Spurrier and Kiffin take stage tonight

Southern football is as much about villains as it is heroes, and two of the most notorious evil-doers are in the spotlight tonight, both leading teams called USC.

Steve Spurrier and his South Carolina Gamecocks take on Southern Miss in their season opener at 7:30 on ESPN. Lane Kiffin, the new head coach at Southern Cal after bolting from Tennessee after one year, makes his debut against Hawaii at 11, also on ESPN.

Spurrier is still reviled in these parts as the man who ended decades of Georgia dominance in the Georgia-Florida series -- and delighted in reminding Bulldog fans about it. From 1990 until 2001, when he left the Gators to become head coach of the Washington Redskins, Spurrier's teams went 11-1 against the Bulldogs.

His infamous dig at the Dawgs -- "How is it when [Georgia] signs people, they get the ‘best' players, but when we play, we've got the best players?" -- still grates on Bulldog fans, even though he's 1-4 against them at South Carolina.
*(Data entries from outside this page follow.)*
Bi (I, to Bi II, 298 K) | experimental | transition pressure 2.55 GPa
KNO3 | experimental | transition pressure 0.3579 GPa
ZnO (P63mc, wurtzite, to rocksalt structure) | experimental | transition pressure 9 GPa
Bi (I, to Bi II, 298 K) | experimental | transition pressure 2.5368 GPa
Zr (ω, to bcc, 298 K) | experimental | transition pressure 30 GPa
S (S-III, to β-Po type) | experimental | transition pressure 162 GPa
Si (Si V, simple hexagonal, to Si VI, approximate) | experimental | transition pressure 37 GPa
SiO2 (P41212, low-cristobalite, to monoclinic phase, approximate) | experimental | transition pressure 1.5 GPa
Cs (Fm-3m, cF4, Cu type (fcc), to oC84, 298 K) | experimental | transition pressure 4.2 GPa
Ni24.75Co24.75Fe24.75Cr24.75Pd1 (Fm-3m, fcc, to hcp, onset on compression, sluggish) | experimental | transition pressure 26 GPa
GaN (P63mc, wurtzite, to rock-salt (NaCl), on loading) | experimental | transition pressure 37 GPa
Ca (to Ca-IV, 300 K) | experimental | transition pressure 124 GPa
NaClO4 (II, to III, 293 K) | experimental | transition pressure 2.85 GPa
CaCO3 (CaCO3-III, to CaCO3-VI, read from fitted phase boundary, 750 K) | experimental | transition pressure 10.8 GPa
HgTe (Cmcm, orthorhombic Cmcm, to disordered bcc structure, onset on compression) | experimental | transition pressure 28 GPa
SiO2 (P42/mnm, stishovite, approximate, pseudo-proper ferroelastic transition) | experimental | transition pressure 55 GPa
Sn (I, to Sn II, 298 K) | experimental | transition pressure 9.4 GPa
Ba (polymorphic transition used for pressure calibration) | experimental | transition pressure 5.53 GPa
Gd (cF4 (Cu type), to hR8 (Pr type), 298 K) | experimental | transition pressure 33 GPa
UN (Fm-3m, rocksalt, to hexagonal structure) | experimental | transition pressure 34 GPa
Sn (I41/amd, tI4 (beta-Sn), to tI2 (Pa type), 298 K) | experimental | transition pressure 9.4 GPa
LaFeO3 (Imma, Ibmm, first-order, high-spin to low-spin Fe3+) | experimental | transition pressure 38 GPa
Cs (Im-3m, bcc, to fcc, approximate) | experimental | transition pressure 2.3 GPa
Se (beta-Po type, to bcc) | experimental | transition pressure 140 GPa
Cd0.2Hg0.8Te (HgS type (B9), to B1 (NaCl type), 298 K) | experimental | transition pressure 6.8 GPa
CaCO3 (R-3c, calcite (CaCO3-I), to CaCO3-II, 298 K) | experimental | transition pressure 1.7 GPa
CoSb3 (Im-3, skutterudite, onset of irreversible isosymmetric self-insertion of pnicogen into voids) | experimental | transition pressure 28 GPa
NiF2 (P42/mnm, rutile) | experimental | transition pressure 1.83 GPa
ZnTe (powder, high-pressure phase I, to high-pressure phase II, on compression, quasihydrostatic, midpoint of resistance drop, 298 K) | experimental | transition pressure 12 GPa
RuO2 (P42/mnm, rutile, to CaCl2 type) | experimental | transition pressure 11.8 GPa
NaNbO3 (to paraelectric orthorhombic Pbnm, approximate, 298 K) | experimental | transition pressure 8 GPa
KHSO4 (II, to IV, 433.2 K) | experimental | transition pressure 0.229 GPa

Georgia wasn't his only target; he loved to zing Tennessee as well. "You can't spell Citrus without UT," he said of the Vols' frequent appearance in the SEC's No. 2 bowl at the time. He also proclaimed them "Knox County champions" in 1996 after a season that started with national championship ambitions but ended with losses to Florida and Memphis.

Most recently he chided the Vols for backing out of a series with North Carolina: "Golly, times have changed when Tennessee doesn't want to play North Carolina in football because they're too good for them."

Kiffin is also hated in the SEC for his loose-cannon tactics after being hired as Tennessee coach in 2008 -- accusing Florida coach Urban Meyer of cheating in recruiting and bragging that  his team would never lose to Georgia. He also accused Georgia coaches of being "asleep" in recruiting and vowed to lure the state's best high school talent to Knoxville.

He left after one year and a 7-6 record to accept the Trojans' head coaching position, escaping an angry mob of fans outside his Knoxville home. In the end, however, there was one boast he made good on: He never did lose to Georgia.